The from field takes the form of debezium:kafka_topic where kafka_topic is the name of the Kafka topic where Debezium is notifying consumers about any upstream changes. In the example above it would listen to the my_kafka_topic_with_debezium_changes topic.

name

The dataset name. This will be used as the table name within Spice.

datasets:
  - from: debezium:my_kafka_topic_with_debezium_changes
    name: cool_dataset
SELECT COUNT(*) FROM cool_dataset;
+----------+
| count(*) |
+----------+
| 6001215  |
+----------+

params

Parameter Name Description
debezium_transport Optional.
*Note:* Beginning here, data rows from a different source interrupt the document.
DFT results

At the PBE+U level, Sn$_{2}$CoP$_{2}$O$_{10}$ (P2$_{1}$/c) shows a formation energy from the elements of -2.29 eV per atom. According to r2SCAN meta-GGA, ZrAlCN (P4/mmm) (+1.5% biaxial strain in the (001) plane) has a density of electronic states g(E) within roughly 0.2 eV on either side of the Fermi level of 0.227 states/eV per atom, a strain energy per atom of 7.713 meV per atom and an avg. in-plane stress (+ = tension) of 7.125 GPa. At the r2SCAN meta-GGA level, Zn$_{2}$Pb$_{3}$SeTe$_{4}$ (C2/m) shows a formation energy from the elements of -0.43 eV per atom. At the r2SCAN meta-GGA level, Al$_{2}$Ga$_{3}$InSb$_{6}$ (P3m1) shows a formation energy from the elements of -0.23 eV per atom. According to DFT (PBE), NbTiSr$_{2}$O$_{6}$ (P4/mmm) (+1.5% uniaxial strain along [100], other dimensions held) has a density of electronic states g(E) within roughly 0.2 eV on either side of the Fermi level of 0.210 states/eV per atom, a strain energy per atom of 2.601 meV per atom and a uniaxial stress (+ tensile, − compressive) of 4.594 GPa. According to WC, TiSi (Cmmm) (+1% uniaxial strain along [010]) has a density of electronic states g(E) within roughly 0.2 eV on either side of the Fermi level of 0.605 states/eV per atom. At the DFT (PBEsol) level, layered LiNiO2 (R-3m) (+0.8% biaxial strain in the (0001) plane) shows a lattice strain Δd/d$_{0}$ of the (0001) planes of -0.562 %. According to DFT (PBEsol), Ir$_{2}$TiHfSi$_{4}$ (Pm) (-1% uniaxial strain along [010]) has a cell volume per atom of 14.5 Å³/atom. At the r2SCAN meta-GGA level, GaAlAsBi (I2$_{1}$2$_{1}$2$_{1}$) shows an incompressibility of 57 GPa. At the DFT (PBEsol) level, ZnCdMg$_{2}$S$_{4}$ (Cm) shows a lowest optical phonon frequency at Γ (imaginary shown as negative) of 54.85 cm^-1. According to DFT-LDA, ZnHgSTe (P3m1) has a cell volume per atom of 25.8 Å³/atom. At the MACE-MPA-0 (machine-learned potential) level, a nanosheet of TaCrSe$_{4}$ (-0.8% uniaxial strain along a shortest lattice vector) shows a strain energy per atom of 0.426 meV per atom and an in-plane uniaxial stress (+ tensile, − compressive) of -0.475 N/m. At the r2SCAN meta-GGA level, ordered Hg$_{0.5}$Zn$_{0.5}$S (P6$_{3}$mc) (+2.25% uniaxial strain along [1-100]) shows an average electron effective mass of 0.10 m₀. According to PET-OMAD-S (machine-learned potential), CuPt-ordered InP$_{0.5}$As$_{0.5}$ (+1% uniaxial strain along [0001]) has a lowest optical phonon frequency at Γ (imaginary shown as negative) of 48.14 cm^-1. According to PBE+D3(BJ), Al4TeSe2S (P3m1) (+0.8% uniaxial strain along [1-100]) has a harmonic mean of the directional hole effective masses of 0.309 m₀, a strain energy per atom of 0.410 meV per atom and a uniaxial stress (+ tensile, − compressive) of 0.671 GPa. According to DFT (PBEsol), AgAu3O2 (R-3m) (-1.5% biaxial strain in the (0001) plane) has a cell volume per atom of 17.1 Å³/atom. According to vdW-DF-cx, YLaC$_{2}$I$_{2}$ (Cm) (+3.6% biaxial strain in the (001) plane, other dimensions held) has a density of electronic states g(E) within roughly 0.2 eV on either side of the Fermi level of 0.310 states/eV per atom, a strain energy per atom of 18.18 meV per atom and an avg. in-plane stress (+ = tension) of 2.868 GPa. According to DFT (PBEsol), PdCoSi$_{4}$ (R-3m) (-3% uniaxial strain along [0001]) has a cell volume per atom of 13.9 Å³/atom. According to r2SCAN meta-GGA, Bi$_{2}$LaLi (P4/nmm) (+1.5% uniaxial strain along [110]) has a unit cell dimension a of 4.546 Å, a length of lattice vector c of 11.14 Å, a ρ of 8.130 g/cm3, a mean distance to the closest neighbouring atom of 3.081 Å, a minimum first-shell coordination distance d$_{min}$ of Li of 2.875 Å and a first-shell Li bond distance (max.) of 3.661 Å. At the DFT (PBE) level, Ni$_{3}$PdCo$_{2}$Fe$_{2}$ (Pmm2) shows a net magnetic moment μ of 1.39 μB per atom. At the WC level, B1 LaN (+4.5% shear strain between [110] and [001]) shows a strain energy per atom of 8.082 meV per atom and a shear component of the stress tensor of 3.163 GPa. At the DFT (PBEsol) level, Ti$_{3}$Ca$_{2}$BaO$_{9}$ (Cmmm) shows a calculated VBM–CBM gap of 1.81 eV. According to DFT (PBE), CuNiCo (P3m1) (-3% uniaxial strain along [1-100], other dimensions held) has a net magnetic moment μ of 0.71 μB per atom. At the r²SCAN+D3(BJ)-ATM level, cubic SrF$_{2}$ shows a cell volume per atom of 16.1 Å³/atom. When it is measured, the volume is 16.26 Å³/atom (diffraction). At the DFT (PBEsol) level, a nanosheet of ordered Bi$_{2}$Te$_{1.5}$Se$_{1.5}$ shows a VBM depth below vacuum of 5.70 eV. At the r2SCAN meta-GGA level, AgIn$_{2}$Au$_{3}$ (C2/m) (at 6 GPa) (remark: doubtful: two programs disagree under PBEsol) shows a first-shell Au bond distance (max.) of 3.501 Å and a relative volume change of -6.669 %. At the r2SCAN meta-GGA level, L12 Pd$_{3}$Sc (Pm-3m) shows an incompressibility of 161 GPa. At the vdW-DF-C09 level, Zr$_{3}$C$_{2}$ (P6$_{3}$/mmc) (remark: doubtful: it includes the strain energy of another functional's geometry) shows a formation energy from the elements of -0.83 eV per atom. According to PBE+D3(BJ), SiC (P-6m2) has a formation energy from the elements of 0.94 eV per atom. When SiC (cubic, beta, F-43m) is measured, the formation enthalpy is -65.3 kJ/mol (298.15 K). According to PET-OMAD-S (machine-learned potential), ordered Mg$_{0.5}$Cd$_{0.5}$Te (P4/mmm) (-1.5% uniaxial strain along [001], other dimensions held) has a lowest optical phonon frequency at Γ (imaginary shown as negative) of 20.14 cm^-1. At the HSE06@PBE level, ordered W$_{0.5}$Mo$_{0.5}$Se$_{2}$ (Pmma) shows a calculated VBM–CBM gap of 1.18 eV. Measurements on W0.5Mo0.5Se2 (monolayer, P63/mmc) find an optical gap of 1.57 eV (monolayer, 300 K, photoluminescence). According to DFT (PBE), ZrCuAgS$_{3}$ (Cmcm) has a ρ of 5.289 g/cm3, a mean distance to the closest neighbouring atom of 2.450 Å, a unit cell dimension a of 3.672 Å, a unit-cell parameter b of 12.47 Å, a length of lattice vector c of 9.838 Å and a ⟨d$_{NN}$⟩ (Ag site, 13-fold coordination) of 3.196 Å.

Simulation summary

With r2SCAN+U, we obtain for CsFeO2 in I-42d a theoretical density of 4.94 g/cm3.

Calculations on hexagonal Bi2LaTe4I in No. 186 with optB86b-vdW yield a theoretical density of 6.63 g/cm3 and an energy above the convex hull of competing phases of 99 meV/atom.

Calculations on Na2LiTaNb2O6 in Cmcm with r²SCAN yield a theoretical density of 6.85 g/cm3, an energy above the convex hull of competing phases of 4 meV/atom and a cohesive energy of 5.97 eV per atom.

With r²SCAN, we obtain for tetragonal AlIn7O12 in No. 142 a theoretical density of 6.65 g/cm3, an energy above the convex hull of competing phases of 39 meV/atom and a cohesive energy of 4.70 eV per atom.

Calculations on trigonal Mg5FeC6O18 in No. 147 with r²SCAN yield a theoretical density of 3.18 g/cm3, an energy above the convex hull of competing phases of 4 meV/atom and a cohesive energy of 5.75 eV per atom.

With r²SCAN, we obtain for tetragonal Al4PtCo3 in No. 123 a theoretical density of 8.14 g/cm3, an energy above the convex hull of competing phases of 19 meV/atom, a cohesive energy of 4.94 eV per atom and an electronic density of states at the Fermi level N(EF) of 0.25 per eV per atom.

Calculations on IrTa3O9 in P6322 with r²SCAN yield a theoretical density of 8.87 g/cm3, an energy above the convex hull of competing phases of 224 meV/atom and a cohesive energy of 6.79 eV per atom.

With r2SCAN+rVV10, we obtain for trigonal Bi9Cu2Li in No. 156 a theoretical density of 9.30 g/cm3, a cohesive energy of 2.70 eV per atom and an electronic density of states at the Fermi level N(EF) of 0.159 per eV per atom.

Calculations on cubic magnesium iron hydride (Mg2FeH6) in No. 225 with r²SCAN yield a theoretical density of 2.88 g/cm3, an energy above the convex hull of competing phases of -132 meV/atom and a cohesive energy of 2.78 eV per atom. In experiments on it, the density is 2.72 g/cm³.

Calculations on MnScGaS4 in Pnma with r²SCAN yield a theoretical density of 3.43 g/cm3, an energy above the convex hull of competing phases of 22 meV/atom and a cohesive energy of 4.52 eV per atom.

Calculations on monoclinic Bi2Ge3Se6 in No. 8 with r2SCAN+D4 yield a theoretical density of 6.47 g/cm3 and an energy above the convex hull of competing phases of 39 meV/atom.

With r²SCAN, we obtain for tetragonal MoNb2 in No. 139 a theoretical density of 9.10 g/cm3, an energy above the convex hull of competing phases of -2 meV/atom, a cohesive energy of 6.24 eV per atom and an electronic density of states at the Fermi level N(EF) of 0.85 per eV per atom.

With r²SCAN, we obtain for orthorhombic Sn7TiMg8N16 in No. 26 a theoretical density of 4.92 g/cm3, an energy above the convex hull of competing phases of 20 meV/atom and a cohesive energy of 4.30 eV per atom.

Calculations on triclinic NbTlI3Br2Cl in No. 1 with r2SCAN+rVV10 yield a theoretical density of 4.99 g/cm3, an energy above the convex hull of competing phases of 30 meV/atom and a cohesive energy of 3.07 eV per atom.

With r2SCAN+rVV10, we obtain for Mg2Sn2AsP3 in C2 a theoretical density of 3.71 g/cm3, an energy above the convex hull of competing phases of 2 meV/atom and a cohesive energy of 3.44 eV per atom.

Calculations on LiSrYH4F2 in I4mm with r²SCAN yield a theoretical density of 3.13 g/cm3, an energy above the convex hull of competing phases of 214 meV/atom and a cohesive energy of 3.69 eV per atom.

Calculations on triclinic HfY7La7BaO24 in No. 1 with r²SCAN yield a theoretical density of 6.26 g/cm3, an energy above the convex hull of competing phases of 27 meV/atom and a cohesive energy of 7.06 eV per atom.

With r²SCAN, we obtain for cubic MoKO3 in No. 221 a theoretical density of 5.06 g/cm3, a cohesive energy of 5.22 eV per atom and an electronic density of states at the Fermi level N(EF) of 0.214 per eV per atom.

Calculations on α-germanium telluride in No. 160 with r2SCAN+rVV10 yield a theoretical density of 6.11 g/cm3 and a cohesive energy of 3.32 eV per atom. When it is measured, the density is 6.19 g/cm³ (298 K) and the cohesive energy is 589 kJ/mol (heats of formation).

With r²SCAN, we obtain for rhombohedral Zn3Mg5Se16 in No. 148 a theoretical density of 4.99 g/cm3, an energy above the convex hull of competing phases of 53 meV/atom and a cohesive energy of 3.01 eV per atom.

With r²SCAN, we obtain for WOF4 in I4 a theoretical density of 5.36 g/cm3, an energy above the convex hull of competing phases of -20 meV/atom and a cohesive energy of 5.19 eV per atom. Experimentally, WOF4 (monoclinic, C2/m) has a density of 5.07 g/cm³ (298 K).

With r2SCAN+D4, we obtain for TmOCl in R-3m a theoretical density of 6.62 g/cm3 and an energy above the convex hull of competing phases of -105 meV/atom.

Calculations on tetragonal SnBaTl2Te4 in No. 121 with r2SCAN+rVV10 yield a theoretical density of 6.95 g/cm3, an energy above the convex hull of competing phases of 0 meV/atom and a cohesive energy of 3.32 eV per atom.

With r²SCAN, we obtain for tetragonal SnBe2SiP4 in No. 82 a theoretical density of 3.28 g/cm3, an energy above the convex hull of competing phases of 18 meV/atom and a cohesive energy of 3.99 eV per atom.

With r²SCAN, we obtain for rhombohedral AlLaF6 in No. 166 a theoretical density of 5.04 g/cm3, an energy above the convex hull of competing phases of 42 meV/atom and a cohesive energy of 5.75 eV per atom.

Calculations on Na3AsTe3 in P213 with r2SCAN+rVV10 yield a theoretical density of 4.17 g/cm3, an energy above the convex hull of competing phases of 10 meV/atom and a cohesive energy of 2.71 eV per atom.

Calculations on rhombohedral Tl2Li5 in No. 166 with r²SCAN yield a theoretical density of 5.66 g/cm3, an energy above the convex hull of competing phases of -6 meV/atom and an electronic density of states at the Fermi level N(EF) of 0.33 per eV per atom.

Calculations on orthorhombic PdCa in No. 63 with PBEsol yield a theoretical density of 5.40 g/cm3, an energy above the convex hull of competing phases of 8 meV/atom and an electronic density of states at the Fermi level N(EF) of 0.35 per eV per atom.

With r²SCAN, we obtain for cubic AlCoFe2 in No. 216 a theoretical density of 7.06 g/cm3, an energy above the convex hull of competing phases of 70 meV/atom, a cohesive energy of 4.63 eV per atom and an electronic density of states at the Fermi level N(EF) of 0.80 per eV per atom.

Calculations on CaPt2Si2 in I4/mmm with r²SCAN yield a theoretical density of 9.28 g/cm3, an energy above the convex hull of competing phases of 52 meV/atom, a cohesive energy of 5.52 eV per atom and an electronic density of states at the Fermi level N(EF) of 0.47 per eV per atom.

Calculations on monoclinic Pb2GeS4 in No. 4 with r2SCAN+rVV10 yield a theoretical density of 5.80 g/cm3, an energy above the convex hull of competing phases of 7 meV/atom and a cohesive energy of 3.80 eV per atom.

Calculations on monoclinic ZnCu2GeTe3S in No. 8 with r2SCAN+rVV10 yield a theoretical density of 5.78 g/cm3, an energy above the convex hull of competing phases of 61 meV/atom, a cohesive energy of 3.34 eV per atom and an electronic density of states at the Fermi level N(EF) of 0.01 per eV per atom.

DFT results

## amorphous SiO2 surface with an OH density of 4.1 nm⁻², reaction O-H* + HfCl4 → O-HfCl3* + HCl at a full inhibitor layer of bis(dimethylamino)dimethylsilane (bound by SiMe2(NMe2)2 + H* → SiC4H12N* + C2H7N; 2.1 per nm²), less one molecule per cell,, 1.45 nm² cell
r2SCAN+rVV10 results
remark: an unconfirmed saddle; one patch of a glass that a learned potential made; the reference layer relaxed to a lower form; the slab has a lower form
Bader charge of the reacting Hf atom at the transition state: 2.54 e
Bader charge of the reacting Cl atom at the transition state: -0.39 e

## F-doped amorphous In-Zn-O (one F_O, In:Zn = 2:1), at an O site originally bonded to Zn at 2.07 Å, Zn at 2.10 Å, In at 2.17 Å, In at 2.32 Å, Fermi level at the conduction band minimum, against ½F2 and ½O2
DFT-HSE06 results
remark: a learned potential made the glass; not checked against measurements; one site in one model
formation energy (charge +1): -1.81 eV

## a free-standing (001) film of 6 cation layers cut from monoclinic (P21/c) Hf0.5Zr0.5O2, Hf and Zr in alternate planes, with 1 × (O added as a peroxide) on each face per 27 Å² cell
r2SCAN+rVV10 results
remark: not checked against measurements
mean bond length of O bound to 2 cations (at the face with the lower vacuum level): 2.03 Å
mean Bader charge of O bound to 2 cations (at the face with the lower vacuum level): -1.25 e
mean bond length of O bound to 3 cations (at the face with the lower vacuum level): 2.05 Å
mean Bader charge of O bound to 3 cations (at the face with the lower vacuum level): -1.27 e
mean bond length of O bound to 4 cations (at the face with the lower vacuum level): 2.24 Å
mean Bader charge of O bound to 4 cations (at the face with the lower vacuum level): -1.36 e

## N occupying the oxygen site in underdense a-InGaZnO4 (ρ = 4.75 g cm⁻³), at an O site originally bonded to Ga at 1.84 Å, Ga at 2.02 Å, In at 2.25 Å, Zn at 2.35 Å, Fermi level at the conduction band minimum, against ½N2 and ½O2
DFT-HSE06 results
remark: a learned potential made the glass; not checked against measurements, and a related check on crystals missed; one site in one model
formation energy (charge +1): 5.56 eV
formation energy (charge -1): 3.72 eV

## Ru(tmm)(CO)3 adsorbed on Ru(10-15), tmm: trimethylenemethane
detailed balance with unit sticking on rev-vdW-DF2 results
remark: this method missed its lab check on binding energies
log10 of the desorption rate constant in s⁻¹ (200 °C): -32.4
log10 of the desorption rate constant in s⁻¹ (300 °C): -23.5
log10 of the desorption rate constant in s⁻¹ (400 °C): -17.3

## initially clean α-Al2O3(0001) surface with 5.1 O atoms per nm² each replaced by 2 Cl, 1.37 nm² cell
r2SCAN+rVV10 results
remark: a rebuilt layer, which a real surface needn't reach; from a provisional projection
mean Cl-Al ICOHP (added Cl bonded to 1 Al): -7.45 eV
mean Cl-Al bond order ICOBI (added Cl bonded to 1 Al): 0.91

## adsorbate-free Cu (111) facet, N atom (bonded to 2 N, and to Cu of the surface) of intact adsorbed benzotriazole, coverage 1.14 per nm²
RPBE ΔSCF on r2SCAN+rVV10 geometries results
remark: its lab check passed, but had no case like this
core-level N 1s binding energy (from the Fermi level, calibrated to one measured line): 399.97 eV

## gas-phase oxidative addition RhCp(CO) + CH3OH → RhH(CH3O)Cp(CO)
ωB97X-D3(BJ) results
activation entropy at 298 K and 1 bar (from separated reactants, singlet path): -175.9 J/(mol K)
zero-point contribution to the activation enthalpy (from separated reactants, singlet path): -2.8 kJ/mol

## diamond (C), nitrogen substitutional (N_C), charge +1
DFT-r2SCAN results
remark: such values missed their lab check
initial-state C 1s binding-energy shift from the perfect crystal (mean over 4 atoms 1.6 Å from the defect's centre): 2.23 eV
initial-state C 1s binding-energy shift from the perfect crystal (mean over 12 atoms 2.5 Å from the defect's centre): 0.97 eV

## adsorbate-free β-Si3N4(0001), B atom (in BCl2; bonded to 2 Cl, and to N of the surface) of reacted BCl3 (split into BCl2 (on N and Si) and Cl (on Si)), coverage 0.67 per nm²
r2SCAN+rVV10 results
remark: the surface is metastable, as it has a lower form; other products may be lower
shortest bond length B-Cl: 1.74 Å
longest bond length B-Cl: 1.85 Å
bond length B-N (to the surface): 1.39 Å
height above the adsorbate-free surface's top heavy atom: 1.0 Å

## Mg-doped rocksalt Al0.67Sc0.33N with 6.25% cation substitution and charge-compensating vacancies on 2.08% of the nitrogen sites, stress-free, one quasi-random Al29Sc16Mg3N47 cell
HSE06 on r2SCAN+rVV10 geometries results
remark: this method missed its lab check
calculated band gap (counting any defect levels): 1.76 eV

## zb-AlN:Mg,Ti with Mg on 16.7% and Ti on 16.7% of cation sites, stress-free, one quasi-random Al32Mg8Ti8N48 cell
HSE06 on r2SCAN+rVV10 geometries results
remark: not checked against measurements
highest filled level relative to the wurtzite phase's (aligned at the anions): -0.33 eV
lowest empty level relative to the wurtzite phase's (aligned at the anions): -0.12 eV

## bulk Si (Fd-3m) containing B_Si defects at a site fraction of 1.56% (7.7×10²⁰ cm⁻³), periodic array of neutral dopants, at the undoped r2SCAN lattice
DFT-r2SCAN results
remark: the same calculation in HSE06 missed its lab check
change from spin-orbit coupling in the optical effective mass (undoped host with as many holes in rigid bands): 2 %

## Al2O3 on InGaZnO4 (both amorphous), O atom (bonded to 2 Al at 1.70 to 1.77 Å with an angle of 133°; 2.2 Å from the defect's centre; 2.2 Å into the amorphous Al2O3 from the interface) at an O vacancy (charge 0; 0.4 Å into the amorphous Al2O3 from the interface) in a stack
DFT-HSE06 results
remark: one small model of the interface; includes a wider rearrangement of the stack
intrinsic-atomic-orbital (IAO) charge of O (ground state): -0.92 e

## one Ca atom on free-standing nanoporous graphene with a H-terminated one-ring pore (6 C atoms removed, 6 rim atoms each bonded to one H)
r2SCAN+rVV10 results
remark: this method missed its lab check
binding energy (at its deepest site, against the free atom, positive if bound): 1.23 eV
energy relative to the free atom (at the transition state for passing through): 0.20 eV
energy relative to bulk Ca (at its deepest site): 1.00 eV
energy relative to bulk Ca (at the transition state for passing through): 2.44 eV
energy relative to an adatom on the pristine sheet (at its deepest site): -0.04 eV
energy relative to an adatom on the pristine sheet (at the transition state for passing through): 1.39 eV

## hydroxylated m-ZrO2(-111) with 4.5 × 10¹⁴ bridging OH/cm², reaction OH* + BuPO3H2 → O2P(OH)Bu* + H2O (BuPO3H2 = butylphosphonic acid), 1.33 nm² cell, gas at 10 Pa
transition-state theory on optB88-vdW//r2SCAN+rVV10 results
remark: not checked against measurements; an upper limit; with estimated vibrations
Arrhenius activation energy of desorption of the gaseous product (250 °C): 1.26 eV
log10 of the rate constant of desorption of the gaseous product in s⁻¹ (250 °C): 4.3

The message broker transport to use. The default is kafka. Possible values:
  • kafka: Use Kafka as the message broker transport. Spice may support additional transports in the future.
debezium_message_format Optional. The message format to use. The default is json. Possible values:
  • json: Use JSON as the message format. Spice is expected to support additional message formats in the future, like avro.
kafka_bootstrap_servers Required. A list of host/port pairs for establishing the initial Kafka cluster connection. The client will use all servers, regardless of the bootstrapping servers specified here. This list only affects the initial hosts used to discover the full server set and should be formatted as host1:port1,host2:port2,....
kafka_security_protocol Security protocol for Kafka connections. Default: SASL_SSL. Options:
  • PLAINTEXT
  • SSL
  • SASL_PLAINTEXT
  • SASL_SSL
kafka_sasl_mechanism SASL (Simple Authentication and Security Layer) authentication mechanism. Default: SCRAM-SHA-512. Options:
  • PLAIN
  • SCRAM-SHA-256
  • SCRAM-SHA-512
kafka_sasl_username SASL username.
kafka_sasl_password SASL password.
kafka_ssl_ca_location Path to the SSL/TLS CA certificate file for server verification.
kafka_enable_ssl_certificate_verification Enable SSL/TLS certificate verification. Default: true.
kafka_ssl_endpoint_identification_algorithm SSL/TLS endpoint identification algorithm. Default: https. Options:
  • none
  • https

Acceleration Settings

{% hint style="warning" %} Using the Debezium connector requires acceleration to be enabled. {% endhint %}

The following settings are required:

Parameter Name Description
enabled Required. Must be set to true to enable acceleration.
engine Required. The acceleration engine to use. Possible valid values:
  • duckdb: Use DuckDB as the acceleration engine.
  • sqlite: Use SQLite as the acceleration engine.
  • postgres: Use PostgreSQL as the acceleration engine.
refresh_mode Optional. The refresh mode to use. If specified, this must be set to changes. Any other value is an error.
mode Optional. The persistence mode to use. When using the duckdb and sqlite engines, it is recommended to set this to file to persist the data across restarts. Spice also persists metadata about the dataset, so it can resume from the last known state of the dataset instead of re-fetching the entire dataset.